It may have been necessary for us to analyse these decisions in detail, but in view of the recent judgment of a 9-Judges Bench in Mafatlal Industries etc. etc. v. Union of India etc. etc., JT 1996 (11) SC 283, it is not necessary to do so. In this judgment, the Apex Court has held that the decision of the Constitution Bench in Sales Tax Officer, Banaras v. Kanhaiya Lal Mukund Lal (supra) and the cases decided on the basis of the ratio of Kanhaiya Lal Mukund Lal’s case do not lay down correct proposition of law. In Mafatlal Industries’ case (supra), their Lordships reviewed all the previous decisions and laid down various propositions of which some are extracted below:-
“(i) Where a refund of tax/duty is claimed on the ground that it has been collected from the petitioner/plaintiff-whether before the commencement of the Central Excise & Customs laws (Amendment) Act, 1991 or thereafter-by mis-interpreting or mis-applying the provisions of the Central Excise Tariff Act, 1985 or Customs Act, 1962 read with Customs Tariff Act or by mis-interpreting or mis-applying any of the rules, regulations or notifications issued under the said enactments, such a claim has necessarily to be preferred under and in accordance with the provisions of the respective enactment before the authorities specified thereunder and within the period of limitation prescribed therein. No suit is maintainable in that behalf.

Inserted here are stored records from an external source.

# Permittivity and Born charges: Yb4Pb3Se3N12, polymorph S42

The nominal charges in Yb4Pb3Se3N12 are Yb +3, Pb +4, Se +4 and N -3.

## The electrons' response

A steady field polarises the electrons while the nuclei stay where they are. Density-functional perturbation theory gives that response, local fields included, here in HSE06 in our DFT code, starting from a mesh of 7×6×1 k-points. The cell is the one that was relaxed for the vibrations, in r²SCAN+rVV10 with a Hubbard U of 4.28 eV on Yb, and the axes are its Cartesian ones. The gap in this run is 0.70 eV. Our DFT code warns that this mesh is coarse for a field, which can put ε∞ off by several percent.

It printed the following, with the sites numbered from 0 in the order N1, N2, N3, N4, N5, N6, N7, N8, N9, N10, N11, N12, Se1, Se2, Se3, Yb1, Yb2, Yb3, Yb4, Pb1, Pb2, Pb3.

```
  ε∞ (high-frequency dielectric tensor):
        7.280007     0.000240    -0.002087
        0.000246     8.216218     0.013507
       -0.001813     0.013537     2.888463
  Born effective charges Z* (e; rows j = field, columns β = displacement):
    site 0:
        -0.02613    0.01671    0.02776
         0.00675    0.00352   -0.03638
         0.08578   -0.11487   -0.01655
    site 1:
        -0.01358    0.00120   -0.02726
        -0.00397    0.00094   -0.03799
        -0.08146   -0.10378   -0.03421
    site 2:
        -4.58530   -0.00249   -0.00137
        -0.00132   -4.05532   -0.03177
        -0.00214    0.00495   -1.23496
    site 3:
        -3.61661    0.00052    0.00096
         0.00096   -4.28059    0.00111
        -0.00159   -0.01524   -1.48260
    site 4:
        -0.00063    0.00454    0.00080
         0.00513    0.00065    0.00024
        -0.00268    0.00133    0.00057
    site 5:
        -0.00088   -0.00500   -0.00006
        -0.00476    0.00169    0.00232
         0.00537    0.00788    0.00065
    site 6:
        -0.00039   -0.00410    0.00008
        -0.00572   -0.00073   -0.00180
        -0.00577   -0.00578    0.00052
    site 7:
        -0.00065    0.00455   -0.00091
         0.00529    0.00029   -0.00046
         0.00215   -0.00223    0.00058
    site 8:
        -3.45101    0.00160   -0.00002
         0.00058   -3.94349    0.19759
        -0.00160    0.00217   -1.25145
    site 9:
        -3.64818    0.00019    0.00049
        -0.00074   -4.21826   -0.03306
        -0.00174    0.00696   -1.42453
    site 10:
        -0.02212   -0.01035    0.02611
        -0.00650    0.00183    0.03657
         0.08022    0.10451   -0.02378
    site 11:
        -0.00824   -0.00896   -0.02961
         0.00432   -0.00135    0.03849
        -0.08712    0.11287   -0.04330
    site 12:
        -4.70144   -0.00720   -0.00391
        -0.00094   -5.76464   -0.19948
        -0.00012   -0.01012   -0.63244
    site 13:
        -4.54551    0.01043   -0.00200
         0.00037   -5.45423    0.02309
        -0.00205   -0.00609   -0.66635
    site 14:
        -4.03348    0.00012   -0.00148
         0.00022   -4.33172    0.00022
        -0.00266   -0.00250   -0.75815
    site 15:
         4.58333    0.00040    0.00144
        -0.00062    3.81103   -0.00119
         0.00276   -0.00905    1.01991
    site 16:
         4.97659   -0.00026    0.00372
         0.00186    3.47080    0.05735
         0.00260    0.01047    0.88119
    site 17:
         4.39756   -0.00031    0.00087
        -0.00031    4.11271    0.00401
         0.00260    0.01527    1.12905
    site 18:
         3.17309    0.00063   -0.00017
        -0.00027    4.43381   -0.05629
         0.00157   -0.00963    1.02619
    site 19:
         3.75317   -0.00640    0.00146
         0.00583    5.80474    0.01126
         0.00248    0.00043    1.12626
    site 20:
         3.92796   -0.00017   -0.00008
        -0.00027    4.44232   -0.01105
         0.00212    0.00149    1.29159
    site 21:
         3.84245    0.00435    0.00318
        -0.00589    5.96601    0.03723
         0.00127    0.01093    1.09180
  Z* charge neutrality: 1.123e-4 e pre-enforcement
```

The electronic permittivity ε∞, averaged over the crystal's symmetry, is:

```
 7.2800   0.0002  -0.0019
 0.0002   8.2162   0.0135
-0.0019   0.0135   2.8885
```

The principal values of the electronic permittivity ε∞ are 2.888, 7.280 and 8.216, with a mean of 6.128. Their square roots, 1.700, 2.698 and 2.866, are the refractive indices well below the gap and above the vibrations.

The log of the vibrations tells of the spins and the U.

With spin, this code has no perturbation theory for an electric field in r²SCAN, so that is in the hybrid HSE06, without a U, on the same structure and in the same spin order.

## Born charges

A Born charge Z*(αβ) is the dipole along α that appears for each Å that the atom moves along β, which is also the force along β in a field along α. The charges have to sum to zero over the cell. Our DFT code's raw ones missed that by 0.00011 e, which it took off itself. The printed tensors come to the following in e, for one atom of each site:

| Site | Atoms | Mean | Principal values of the symmetric part |
| --- | --- | --- | --- |
| N1 | 1 | -0.013 | -0.11 0.00 0.08 |
| N2 | 1 | -0.016 | -0.11 -0.01 0.07 |
| N3 | 1 | -3.292 | -4.59 -4.06 -1.23 |
| N4 | 1 | -3.127 | -4.28 -3.62 -1.48 |
| N5 | 1 | 0.000 | -0.01 0.00 0.00 |
| N6 | 1 | 0.000 | -0.01 0.00 0.01 |
| N7 | 1 | 0.000 | -0.01 0.00 0.00 |
| N8 | 1 | 0.000 | -0.01 0.00 0.00 |
| N9 | 1 | -2.882 | -3.95 -3.45 -1.25 |
| N10 | 1 | -3.097 | -4.22 -3.65 -1.42 |
| N11 | 1 | -0.015 | -0.11 -0.01 0.07 |
| N12 | 1 | -0.018 | -0.12 -0.01 0.08 |
| Se1 | 1 | -3.700 | -5.77 -4.70 -0.63 |
| Se2 | 1 | -3.555 | -5.45 -4.55 -0.67 |
| Se3 | 1 | -3.041 | -4.33 -4.03 -0.76 |
| Yb1 | 1 | 3.138 | 1.02 3.81 4.58 |
| Yb2 | 1 | 3.110 | 0.88 3.47 4.98 |
| Yb3 | 1 | 3.213 | 1.13 4.11 4.40 |
| Yb4 | 1 | 2.878 | 1.03 3.17 4.43 |
| Pb1 | 1 | 3.561 | 1.13 3.75 5.80 |
| Pb2 | 1 | 3.221 | 1.29 3.93 4.44 |
| Pb3 | 1 | 3.633 | 1.09 3.84 5.97 |

The mean Born charges are -1.04 on N (nominally -3), -3.43 on Se (nominally +4), +3.08 on Yb (nominally +3) and +3.47 on Pb (nominally +4). A Born charge differs from the ion's own charge because electrons shift along the bonds as their lengths change. The nominal charges are only those assumed for the formula, and needn't be the ions' own.

## The lattice's part

In a slow field the ions move too, along the modes that were calculated for the vibrations at Γ. A mode with the mass-weighted eigenvector e has the dipole p(α) = Σ Z*(αβ) e(β)/√m, summed over the atoms, and adds 4π(e²/4πε₀) p(α) p(β)/(V ω²) to the permittivity, where e²/4πε₀ = 14.400 eV Å.

For the mode that adds most, at 52 cm⁻¹ (A), |p|² is 0.55374 e²/amu, ω² is 0.00990 eV/Å²/amu and V is 468.26 Å³. So it adds 4π × 14.400 × 0.55374/(468.26 × 0.00990) = 21.610 to the trace, or 7.203 to the mean. All the real modes that carry a dipole follow.

| cm⁻¹ | Symmetry | Dipole p (e/√amu) | Δε xx | yy | zz | yz | xz | xy | Mean |
| --- | --- | --- | --- | --- | --- | --- | --- | --- | --- |
| 11.1 | A | 0.0618 -0.0035 0.0000 | 3.230 | 0.010 | 0.000 | 0.000 | 0.001 | -0.181 | 1.080 |
| 19.7 | A | 0.0012 0.0091 -0.0005 | 0.000 | 0.023 | 0.000 | -0.001 | 0.000 | 0.003 | 0.008 |
| 21.1 | A | -0.0002 0.0043 -0.0002 | 0.000 | 0.004 | 0.000 | 0.000 | 0.000 | 0.000 | 0.001 |
| 23.1 | A | -0.0006 -0.0357 0.0001 | 0.000 | 0.251 | 0.000 | -0.001 | 0.000 | 0.004 | 0.084 |
| 30.1 | A | 0.0292 -0.0357 -0.0005 | 0.099 | 0.148 | 0.000 | 0.002 | -0.002 | -0.121 | 0.083 |
| 32.0 | A | -0.0034 0.0247 -0.0081 | 0.001 | 0.062 | 0.007 | -0.020 | 0.003 | -0.009 | 0.023 |
| 36.2 | A | 0.0381 0.0166 -0.0005 | 0.116 | 0.022 | 0.000 | -0.001 | -0.002 | 0.051 | 0.046 |
| 40.0 | A | -0.0005 -0.0270 -0.0147 | 0.000 | 0.048 | 0.014 | 0.026 | 0.000 | 0.001 | 0.021 |
| 41.4 | A | 0.0300 0.1452 0.0015 | 0.055 | 1.295 | 0.000 | 0.013 | 0.003 | 0.268 | 0.450 |
| 43.4 | A | 0.1156 -0.0236 0.0007 | 0.745 | 0.031 | 0.000 | -0.001 | 0.004 | -0.152 | 0.259 |
| 44.8 | A | 0.0079 -0.0602 -0.0027 | 0.003 | 0.190 | 0.000 | 0.009 | -0.001 | -0.025 | 0.065 |
| 49.2 | A | -0.1633 0.0204 0.0003 | 1.158 | 0.018 | 0.000 | 0.000 | -0.002 | -0.145 | 0.392 |
| 50.1 | A | 0.0062 0.4090 -0.0002 | 0.002 | 7.009 | 0.000 | -0.003 | 0.000 | 0.106 | 2.337 |
| 51.9 | A | -0.0025 0.7441 0.0022 | 0.000 | 21.609 | 0.000 | 0.065 | 0.000 | -0.071 | 7.203 |
| 56.7 | A | -0.0002 -0.0161 0.0023 | 0.000 | 0.008 | 0.000 | -0.001 | 0.000 | 0.000 | 0.003 |
| 60.8 | A | 0.0014 0.4083 0.0060 | 0.000 | 4.742 | 0.001 | 0.069 | 0.000 | 0.016 | 1.581 |
| 61.1 | A | -0.0026 0.6064 -0.0032 | 0.000 | 10.359 | 0.000 | -0.055 | 0.000 | -0.045 | 3.453 |
| 63.0 | A | -0.0023 -0.1704 0.0010 | 0.000 | 0.770 | 0.000 | -0.005 | 0.000 | 0.010 | 0.257 |
| 64.6 | A | 0.0275 0.0481 0.0014 | 0.019 | 0.058 | 0.000 | 0.002 | 0.001 | 0.033 | 0.026 |
| 70.3 | A | 0.0017 -0.0623 -0.0025 | 0.000 | 0.083 | 0.000 | 0.003 | 0.000 | -0.002 | 0.028 |
| 71.8 | A | -0.0056 0.0418 0.0011 | 0.001 | 0.036 | 0.000 | 0.001 | 0.000 | -0.005 | 0.012 |
| 74.9 | A | 0.0022 -0.0122 0.0175 | 0.000 | 0.003 | 0.006 | -0.004 | 0.001 | -0.001 | 0.003 |
| 76.7 | A | 0.0018 0.3756 -0.0056 | 0.000 | 2.523 | 0.001 | -0.038 | 0.000 | 0.012 | 0.841 |
| 77.3 | A | 0.0030 -0.0745 -0.0367 | 0.000 | 0.098 | 0.024 | 0.048 | -0.002 | -0.004 | 0.041 |
| 82.8 | A | -0.0192 0.0059 -0.0091 | 0.006 | 0.001 | 0.001 | -0.001 | 0.003 | -0.002 | 0.002 |
| 87.4 | A | 0.1620 -0.0053 0.0010 | 0.361 | 0.000 | 0.000 | 0.000 | 0.002 | -0.012 | 0.120 |
| 91.9 | A | 0.5031 0.0047 0.0006 | 3.150 | 0.000 | 0.000 | 0.000 | 0.003 | 0.029 | 1.050 |
| 92.3 | A | 0.1303 0.0087 -0.0004 | 0.209 | 0.001 | 0.000 | 0.000 | -0.001 | 0.014 | 0.070 |
| 94.8 | A | 0.5865 -0.0022 0.0022 | 4.025 | 0.000 | 0.000 | 0.000 | 0.015 | -0.015 | 1.342 |
| 95.3 | A | -0.1684 0.0007 0.0067 | 0.329 | 0.000 | 0.001 | 0.000 | -0.013 | -0.001 | 0.110 |
| 95.7 | A | -0.1886 0.0118 0.0017 | 0.408 | 0.002 | 0.000 | 0.000 | -0.004 | -0.025 | 0.136 |
| 96.7 | A | 0.4531 0.0004 0.0017 | 2.308 | 0.000 | 0.000 | 0.000 | 0.009 | 0.002 | 0.769 |
| 96.8 | A | -0.0750 -0.0095 0.0037 | 0.063 | 0.001 | 0.000 | 0.000 | -0.003 | 0.008 | 0.021 |
| 98.6 | A | -0.5427 -0.0025 0.0003 | 3.184 | 0.000 | 0.000 | 0.000 | -0.002 | 0.015 | 1.061 |
| 99.0 | A | -0.0083 0.0429 -0.0761 | 0.001 | 0.020 | 0.062 | -0.035 | 0.007 | -0.004 | 0.028 |
| 100.8 | A | -0.0074 -0.0747 0.0821 | 0.001 | 0.058 | 0.070 | -0.063 | -0.006 | 0.006 | 0.043 |
| 102.0 | A | 0.0010 -0.6100 -0.0103 | 0.000 | 3.759 | 0.001 | 0.063 | 0.000 | -0.006 | 1.253 |
| 107.3 | A | 0.0002 -0.0194 -0.0735 | 0.000 | 0.003 | 0.049 | 0.013 | 0.000 | 0.000 | 0.018 |
| 123.5 | A | 0.0003 -0.0142 0.0316 | 0.000 | 0.001 | 0.007 | -0.003 | 0.000 | 0.000 | 0.003 |
| 144.3 | A | 0.0176 0.0002 0.0000 | 0.002 | 0.000 | 0.000 | 0.000 | 0.000 | 0.000 | 0.001 |
| 146.9 | A | 0.0006 0.0009 0.0711 | 0.000 | 0.000 | 0.025 | 0.000 | 0.000 | 0.000 | 0.008 |
| 147.6 | A | -0.1397 -0.0001 0.0001 | 0.094 | 0.000 | 0.000 | 0.000 | 0.000 | 0.000 | 0.031 |
| 148.8 | A | -0.0002 -0.0068 0.0149 | 0.000 | 0.000 | 0.001 | 0.000 | 0.000 | 0.000 | 0.000 |
| 163.4 | A | 0.0000 -0.1564 0.0029 | 0.000 | 0.096 | 0.000 | -0.002 | 0.000 | 0.000 | 0.032 |
| 168.9 | A | 0.0000 -0.0329 -0.0007 | 0.000 | 0.004 | 0.000 | 0.000 | 0.000 | 0.000 | 0.001 |
| 183.1 | A | -0.0003 0.0086 0.0739 | 0.000 | 0.000 | 0.017 | 0.002 | 0.000 | 0.000 | 0.006 |
| 305.2 | A | -0.0014 1.5841 -0.0087 | 0.000 | 2.831 | 0.000 | -0.016 | 0.000 | -0.003 | 0.944 |
| 325.3 | A | -0.0009 -1.4489 -0.0036 | 0.000 | 2.085 | 0.000 | 0.005 | 0.000 | 0.001 | 0.695 |
| 374.7 | A | 0.2246 -0.0013 0.0000 | 0.038 | 0.000 | 0.000 | 0.000 | 0.000 | 0.000 | 0.013 |
| 380.9 | A | -2.0480 -0.0008 -0.0019 | 3.038 | 0.000 | 0.000 | 0.000 | 0.003 | 0.001 | 1.013 |
| 404.2 | A | -0.0035 0.0425 0.1363 | 0.000 | 0.001 | 0.012 | 0.004 | 0.000 | 0.000 | 0.004 |
| 414.9 | A | -0.0045 0.2550 -0.0020 | 0.000 | 0.040 | 0.000 | 0.000 | 0.000 | -0.001 | 0.013 |
| 418.4 | A | 0.1075 0.0025 0.0000 | 0.007 | 0.000 | 0.000 | 0.000 | 0.000 | 0.000 | 0.002 |
| 429.8 | A | 0.0031 0.3738 0.0071 | 0.000 | 0.079 | 0.000 | 0.001 | 0.000 | 0.001 | 0.027 |
| 439.1 | A | 0.0004 0.0112 -0.1333 | 0.000 | 0.000 | 0.010 | -0.001 | 0.000 | 0.000 | 0.003 |
| 453.7 | A | -0.3111 0.0003 0.0002 | 0.049 | 0.000 | 0.000 | 0.000 | 0.000 | 0.000 | 0.016 |
| 493.5 | A | -0.0016 -0.0165 0.5824 | 0.000 | 0.000 | 0.146 | -0.004 | 0.000 | 0.000 | 0.049 |
| 524.9 | A | -0.0010 0.0069 0.4207 | 0.000 | 0.000 | 0.068 | 0.001 | 0.000 | 0.000 | 0.023 |
| 2397.4 | A | -0.0067 0.0000 0.0706 | 0.000 | 0.000 | 0.000 | 0.000 | 0.000 | 0.000 | 0.000 |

While the jurisdiction of the High Courts under Article 226 and of this Court under Article 32 cannot be circumscribed by the provisions of the said enactments, they will certainly have due regard to the legislative intent evidenced by the provisions of the said Acts and would exercise their jurisdiction consistent with the provisions of the Act. The writ petition will be considered and disposed of in the light of and in accordance with the provisions of Section 11-B. This is for the reason that the power under, Article 226 has to be exercised to effectuate the rule of law and not for abrogating it.
ii) xx xx xx xx xx xx xx
XX XX XX XX XX XX XX
iii) A claim for refund, whether made under the provisions of the Act as contemplated in Proposition (i) above in a suit or writ petition in the situations contemplated by proposition (ii) above, can succeed only if the petitioner/plaintiff alleges and established that he has not passed on the burden of duty to another person/other persons. His refund claim shall be allowed/decreed only when he establishes that he has not so passed on the burden of the duty or to the extent he has not so passed on, as the case may be. Whether the claim for restitution is treated as a constitutional imperative or as a statutory requirement, it is neither an absolute right nor an unconditional obligation but is subject to the above requirement, as explained in the body of the judgment. Where the burden of the duty has been passed on, the claimant cannot say that he has suffered any rear loss or prejudice. The real loss or prejudice is suffered in such a case by the person who has ultimately borne the burden and it is only that person who can legitimately claim Us refund. But where such person does not come forward or where it is not possible to refund the amount to him for one or the other reason, it is just and appropriate that the amount is retained by the State, i.e. by the people. There is no immorality or impropriety involved in such a proposition.
iv) xx xx xx xx xx
xx xx xx xx xx
v) xx xx xx xx xx xx
xx xx xx xx
vi) Section 72 of the Contract Act is based upon and incorporates a rule of equity. In such a situation, equitable considerations cannot be ruled out while applying the said provision.
vii) xx xx xx xx xx xx
xx xx xx xx
viii) The decision of this Court in Sales Tax Officer, Benaras v. Kanhaiya Lal Mukundlal Saraf, (1995 SGR 1350) must be held to have been wrongly decided insofar a it lays down propositions contrary to the propositions enunciated in (i) to (vii) above. It must equally be held that the subsequent decisions of this Court following and applying the said propositions in Kanhaiyalal have also been wrongly decided to the above extent. This declaration-or the law laid down in proposition-or the law laid down in proposition (i) to (vii) above – shall not however entitle the State to recover the taxes/duties already refunded and in respect whereof no proceedings are pending before any authority/Tribunal or Courts as on this date. All pending matters shall, however, be governed by the law declared herein notwithstanding that the tax or duty has been refunded pending those proceedings, whether under the orders of an authority, Tribunal or Court or otherwise.
ix) to xii) xx xx xx xx
XX XX XX XX
8. In view of the latest pronouncement of the Supreme Court, we have no hesitation to hold that the order passed by the learned single Judge directing the refund of Rs. 1,31,811.59 cannot be sustained and the same is liable to be set aside.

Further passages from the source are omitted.